In the earnings call transcript, what did the Epic 7 pass offer, and what was its price?

Text under study START

Before we conclude, I want to thank you for your interest in Vail Resorts and hope you will join us at one of our extraordinary properties this season. Our Company is readying for the first snowfall and the excitement is building for the upcoming season. At this time I would like to thank all of our employees for their passion and commitment to this organization. It never ceases to amaze me how dedicated they are to the success of our Company.
At this time, Jeff and I will be happy to answer your questions. Operator, we are ready for questions.
Operator
Thank you, sir. (Operator Instructions). Our first question comes from the line of Shaun Kelley with Bank of America Merrill Lynch. Please go ahead.
- Analyst
Hi guys, good morning. Jeff, just had a quick question about the guidance to start off with. Kind of wanted to get your sense, obviously you're seeing some positive trends in the bookings and the season pass activity has picked up. How do you start thinking about, as we look at the guidance, how do you think about the mix between visitation and what you guys are going to be able to do on the pricing side looking out to next year?
- CFO
Thanks, Shaun. I think our guidance contemplates a balance of both, so when we look at what increases we'll see in Mountain revenue over the course of the year, we think it's pretty well balanced between the impacts of price increases and the impact of destination visitation increases, as well as increases in overall pass revenue from the price increases especially.
- Analyst
Got it. And could you just remind us a little bit more what you have done in the past pricing this season versus last season?
- CFO
Sure. Rob, do you want to speak to that a little bit on pass pricing?
- CEO
Sure. I think pass prices across-the-board were probably up about in the neighborhood of anywhere from $10 to $20 depending on the product, and so I think we are seeing some pickup on that side. We also introduced two new pass products this year. One was the Epic 7 which was seven unrestricted days at any of our five resorts for $449. And we also introduced a Keystone A Basin only pass which was priced slightly below the Summit pass. So what we're seeing is a little bit of a trade down. Right now is when you're looking at unit sales and revenue down 1%. What we're seeing is some price increase, some trade down to these other products, but we're also seeing is really capturing additional people in our overall pass family which was one of our key drivers for this year.
- Analyst
Got it. And that leads into my next question which is just remind us of when you reopened the selling period because obviously you guys saw a big acceleration in your season pass sales. So when did that reopen? And has the trend been pretty even across the last six or eight weeks since you've been selling those passes? Or how has the consumer felt on that side?

Text under study END
Recorded information START

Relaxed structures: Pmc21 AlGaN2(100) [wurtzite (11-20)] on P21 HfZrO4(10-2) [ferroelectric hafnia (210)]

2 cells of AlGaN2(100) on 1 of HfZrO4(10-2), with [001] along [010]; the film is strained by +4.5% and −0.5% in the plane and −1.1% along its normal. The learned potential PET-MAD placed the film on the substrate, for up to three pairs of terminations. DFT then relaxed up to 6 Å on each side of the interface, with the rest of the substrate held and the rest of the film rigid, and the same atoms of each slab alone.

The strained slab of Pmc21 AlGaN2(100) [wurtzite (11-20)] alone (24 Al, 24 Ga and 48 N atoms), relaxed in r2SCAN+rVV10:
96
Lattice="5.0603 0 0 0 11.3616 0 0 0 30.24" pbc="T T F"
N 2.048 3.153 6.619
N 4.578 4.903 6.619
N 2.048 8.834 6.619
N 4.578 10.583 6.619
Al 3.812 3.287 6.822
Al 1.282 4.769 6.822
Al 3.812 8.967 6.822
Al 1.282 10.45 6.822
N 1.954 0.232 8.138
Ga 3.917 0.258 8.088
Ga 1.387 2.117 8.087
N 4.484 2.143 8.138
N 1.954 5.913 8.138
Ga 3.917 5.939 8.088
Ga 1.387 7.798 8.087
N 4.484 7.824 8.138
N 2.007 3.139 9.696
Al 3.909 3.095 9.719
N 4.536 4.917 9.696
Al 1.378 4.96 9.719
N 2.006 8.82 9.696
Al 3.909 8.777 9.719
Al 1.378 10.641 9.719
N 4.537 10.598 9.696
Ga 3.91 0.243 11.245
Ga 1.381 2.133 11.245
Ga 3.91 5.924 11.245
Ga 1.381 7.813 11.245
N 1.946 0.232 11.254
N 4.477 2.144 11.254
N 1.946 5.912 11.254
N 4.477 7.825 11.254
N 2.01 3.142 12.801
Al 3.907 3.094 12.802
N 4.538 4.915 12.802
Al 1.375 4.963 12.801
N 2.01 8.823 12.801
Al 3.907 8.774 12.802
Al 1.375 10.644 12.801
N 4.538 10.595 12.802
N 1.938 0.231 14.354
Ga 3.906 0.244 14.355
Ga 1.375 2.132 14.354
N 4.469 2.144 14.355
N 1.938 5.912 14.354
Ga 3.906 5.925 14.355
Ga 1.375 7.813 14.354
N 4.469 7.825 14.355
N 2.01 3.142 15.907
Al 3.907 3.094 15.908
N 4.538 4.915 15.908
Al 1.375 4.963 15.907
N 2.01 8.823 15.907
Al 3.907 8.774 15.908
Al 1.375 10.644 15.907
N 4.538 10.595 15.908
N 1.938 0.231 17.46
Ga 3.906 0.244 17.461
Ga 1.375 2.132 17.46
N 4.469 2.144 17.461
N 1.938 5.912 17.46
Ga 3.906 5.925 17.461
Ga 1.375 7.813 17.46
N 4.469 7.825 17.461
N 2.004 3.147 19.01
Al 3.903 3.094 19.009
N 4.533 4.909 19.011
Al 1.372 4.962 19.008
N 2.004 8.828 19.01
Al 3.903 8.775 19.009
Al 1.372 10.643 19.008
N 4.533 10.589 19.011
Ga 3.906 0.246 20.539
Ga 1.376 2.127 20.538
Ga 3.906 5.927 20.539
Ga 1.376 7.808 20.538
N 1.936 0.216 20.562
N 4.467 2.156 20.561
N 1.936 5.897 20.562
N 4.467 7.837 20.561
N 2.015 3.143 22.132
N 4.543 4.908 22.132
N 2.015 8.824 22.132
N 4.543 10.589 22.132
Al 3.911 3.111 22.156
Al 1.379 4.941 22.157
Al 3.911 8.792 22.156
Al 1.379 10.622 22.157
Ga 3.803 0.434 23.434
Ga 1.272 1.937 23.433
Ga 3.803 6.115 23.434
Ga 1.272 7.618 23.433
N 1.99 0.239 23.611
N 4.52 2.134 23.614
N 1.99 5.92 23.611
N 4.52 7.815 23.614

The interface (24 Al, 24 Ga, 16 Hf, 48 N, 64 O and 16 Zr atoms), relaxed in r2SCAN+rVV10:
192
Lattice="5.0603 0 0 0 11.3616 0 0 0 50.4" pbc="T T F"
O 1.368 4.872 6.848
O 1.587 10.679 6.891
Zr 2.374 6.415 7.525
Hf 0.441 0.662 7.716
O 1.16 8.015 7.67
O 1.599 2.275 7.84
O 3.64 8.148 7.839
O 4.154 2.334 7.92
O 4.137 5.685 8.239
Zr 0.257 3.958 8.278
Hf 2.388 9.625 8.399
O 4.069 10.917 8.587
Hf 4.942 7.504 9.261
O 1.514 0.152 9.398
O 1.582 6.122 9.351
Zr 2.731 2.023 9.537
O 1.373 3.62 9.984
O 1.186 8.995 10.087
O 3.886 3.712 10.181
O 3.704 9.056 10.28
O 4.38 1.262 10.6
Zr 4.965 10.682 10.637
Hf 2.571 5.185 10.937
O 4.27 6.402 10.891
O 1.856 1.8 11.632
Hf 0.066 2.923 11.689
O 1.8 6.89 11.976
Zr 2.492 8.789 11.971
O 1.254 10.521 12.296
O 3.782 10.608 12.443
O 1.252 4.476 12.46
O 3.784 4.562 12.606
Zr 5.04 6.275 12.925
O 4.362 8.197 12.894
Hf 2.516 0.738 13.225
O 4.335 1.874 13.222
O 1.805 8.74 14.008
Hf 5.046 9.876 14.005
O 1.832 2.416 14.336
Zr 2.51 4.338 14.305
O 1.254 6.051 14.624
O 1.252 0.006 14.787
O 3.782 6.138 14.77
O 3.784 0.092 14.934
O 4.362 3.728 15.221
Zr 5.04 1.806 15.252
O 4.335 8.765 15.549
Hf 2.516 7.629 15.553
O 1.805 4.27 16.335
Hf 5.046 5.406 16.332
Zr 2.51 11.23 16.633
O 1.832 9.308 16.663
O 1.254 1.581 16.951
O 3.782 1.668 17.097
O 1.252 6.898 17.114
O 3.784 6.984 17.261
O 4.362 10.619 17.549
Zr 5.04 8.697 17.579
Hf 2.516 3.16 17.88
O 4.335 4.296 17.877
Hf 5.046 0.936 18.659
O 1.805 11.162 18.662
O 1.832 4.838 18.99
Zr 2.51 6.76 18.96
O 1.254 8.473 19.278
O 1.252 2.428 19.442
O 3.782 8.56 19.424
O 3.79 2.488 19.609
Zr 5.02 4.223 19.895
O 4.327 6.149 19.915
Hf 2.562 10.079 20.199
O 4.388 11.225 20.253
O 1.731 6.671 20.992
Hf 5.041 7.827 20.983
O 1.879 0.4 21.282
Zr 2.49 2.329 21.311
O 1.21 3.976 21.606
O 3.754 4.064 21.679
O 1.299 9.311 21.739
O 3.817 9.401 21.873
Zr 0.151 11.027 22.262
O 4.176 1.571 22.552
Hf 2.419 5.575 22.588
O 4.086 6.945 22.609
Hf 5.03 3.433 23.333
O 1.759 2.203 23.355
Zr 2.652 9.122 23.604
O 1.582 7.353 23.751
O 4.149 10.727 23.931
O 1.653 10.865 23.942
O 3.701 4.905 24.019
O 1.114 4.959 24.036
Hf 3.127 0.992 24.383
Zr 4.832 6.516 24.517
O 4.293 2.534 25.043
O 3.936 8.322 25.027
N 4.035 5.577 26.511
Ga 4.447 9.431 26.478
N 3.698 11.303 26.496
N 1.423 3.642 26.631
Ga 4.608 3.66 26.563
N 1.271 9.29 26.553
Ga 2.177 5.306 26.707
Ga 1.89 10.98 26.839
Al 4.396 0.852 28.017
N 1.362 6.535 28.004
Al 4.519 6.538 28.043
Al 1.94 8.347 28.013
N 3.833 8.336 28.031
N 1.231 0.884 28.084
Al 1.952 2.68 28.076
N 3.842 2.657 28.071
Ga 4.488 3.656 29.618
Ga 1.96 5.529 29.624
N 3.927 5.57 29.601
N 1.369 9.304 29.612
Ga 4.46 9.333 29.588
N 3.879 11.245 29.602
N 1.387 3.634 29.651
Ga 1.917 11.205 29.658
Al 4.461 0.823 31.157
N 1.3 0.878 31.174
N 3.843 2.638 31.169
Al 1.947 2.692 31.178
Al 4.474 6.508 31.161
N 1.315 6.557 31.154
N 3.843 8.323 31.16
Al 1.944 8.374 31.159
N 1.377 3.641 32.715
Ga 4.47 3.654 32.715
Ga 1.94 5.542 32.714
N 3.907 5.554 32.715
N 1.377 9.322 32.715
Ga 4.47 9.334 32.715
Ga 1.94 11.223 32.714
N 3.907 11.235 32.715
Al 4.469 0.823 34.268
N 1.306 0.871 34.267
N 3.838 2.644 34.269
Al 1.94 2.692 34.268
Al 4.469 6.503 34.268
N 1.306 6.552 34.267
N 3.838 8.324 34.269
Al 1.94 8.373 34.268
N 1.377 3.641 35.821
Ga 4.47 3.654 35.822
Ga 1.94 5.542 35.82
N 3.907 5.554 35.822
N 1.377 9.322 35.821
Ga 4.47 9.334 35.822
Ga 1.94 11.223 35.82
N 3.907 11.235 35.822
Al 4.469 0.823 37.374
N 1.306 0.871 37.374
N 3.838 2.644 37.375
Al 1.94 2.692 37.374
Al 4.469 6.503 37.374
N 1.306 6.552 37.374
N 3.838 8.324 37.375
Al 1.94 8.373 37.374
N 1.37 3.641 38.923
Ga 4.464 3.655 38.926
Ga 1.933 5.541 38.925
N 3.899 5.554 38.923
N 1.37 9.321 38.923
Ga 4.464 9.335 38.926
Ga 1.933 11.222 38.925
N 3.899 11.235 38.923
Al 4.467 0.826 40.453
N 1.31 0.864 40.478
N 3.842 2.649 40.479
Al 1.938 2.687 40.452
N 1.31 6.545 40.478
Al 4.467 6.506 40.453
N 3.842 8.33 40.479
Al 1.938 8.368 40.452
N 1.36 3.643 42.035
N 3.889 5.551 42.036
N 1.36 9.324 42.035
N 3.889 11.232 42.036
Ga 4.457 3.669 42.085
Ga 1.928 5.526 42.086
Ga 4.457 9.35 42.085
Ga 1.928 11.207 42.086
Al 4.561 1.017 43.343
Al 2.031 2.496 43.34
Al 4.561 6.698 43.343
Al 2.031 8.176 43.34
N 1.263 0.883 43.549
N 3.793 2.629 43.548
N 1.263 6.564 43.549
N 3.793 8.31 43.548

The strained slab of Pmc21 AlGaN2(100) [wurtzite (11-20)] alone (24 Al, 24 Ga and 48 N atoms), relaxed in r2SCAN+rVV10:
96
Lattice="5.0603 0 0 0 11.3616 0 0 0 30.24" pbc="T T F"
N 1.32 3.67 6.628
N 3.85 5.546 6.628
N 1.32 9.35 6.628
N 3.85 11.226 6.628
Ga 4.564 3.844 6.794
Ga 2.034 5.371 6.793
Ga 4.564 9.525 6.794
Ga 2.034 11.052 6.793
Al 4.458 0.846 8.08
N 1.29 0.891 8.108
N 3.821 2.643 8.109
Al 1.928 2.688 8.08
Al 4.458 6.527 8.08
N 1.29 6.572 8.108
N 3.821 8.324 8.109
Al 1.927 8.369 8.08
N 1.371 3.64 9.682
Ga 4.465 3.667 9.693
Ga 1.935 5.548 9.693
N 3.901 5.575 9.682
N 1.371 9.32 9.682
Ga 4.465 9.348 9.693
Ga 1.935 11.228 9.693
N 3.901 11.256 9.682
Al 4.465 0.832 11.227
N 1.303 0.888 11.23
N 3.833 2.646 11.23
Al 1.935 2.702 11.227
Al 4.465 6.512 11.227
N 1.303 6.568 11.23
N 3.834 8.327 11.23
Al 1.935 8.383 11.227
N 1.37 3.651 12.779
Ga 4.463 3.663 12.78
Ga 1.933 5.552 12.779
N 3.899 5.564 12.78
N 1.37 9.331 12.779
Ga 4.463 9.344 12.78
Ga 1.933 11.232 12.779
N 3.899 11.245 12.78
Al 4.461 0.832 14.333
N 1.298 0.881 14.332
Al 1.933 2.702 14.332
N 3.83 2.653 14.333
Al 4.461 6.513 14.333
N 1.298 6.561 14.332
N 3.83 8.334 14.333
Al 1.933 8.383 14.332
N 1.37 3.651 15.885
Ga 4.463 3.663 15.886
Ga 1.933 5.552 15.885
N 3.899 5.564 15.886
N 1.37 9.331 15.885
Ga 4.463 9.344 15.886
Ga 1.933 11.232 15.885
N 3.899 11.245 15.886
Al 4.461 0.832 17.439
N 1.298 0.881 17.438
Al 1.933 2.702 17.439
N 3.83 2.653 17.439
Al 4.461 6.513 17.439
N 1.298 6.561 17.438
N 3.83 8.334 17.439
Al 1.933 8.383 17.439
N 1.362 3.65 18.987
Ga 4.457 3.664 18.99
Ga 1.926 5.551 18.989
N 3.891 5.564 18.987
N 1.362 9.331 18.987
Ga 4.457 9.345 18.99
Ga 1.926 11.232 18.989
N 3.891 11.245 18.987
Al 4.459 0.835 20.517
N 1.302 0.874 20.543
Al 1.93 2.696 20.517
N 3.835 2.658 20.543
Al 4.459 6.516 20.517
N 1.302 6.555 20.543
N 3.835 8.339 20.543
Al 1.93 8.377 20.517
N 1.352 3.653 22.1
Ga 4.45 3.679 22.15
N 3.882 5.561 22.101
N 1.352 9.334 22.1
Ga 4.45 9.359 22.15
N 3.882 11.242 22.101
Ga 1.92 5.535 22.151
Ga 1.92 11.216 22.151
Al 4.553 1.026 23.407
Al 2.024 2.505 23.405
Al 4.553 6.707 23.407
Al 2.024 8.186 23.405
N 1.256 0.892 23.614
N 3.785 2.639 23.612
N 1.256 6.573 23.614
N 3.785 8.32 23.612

Recorded information END

§ **Answer to this task**
Seven unrestricted days at any of the five resorts for $449.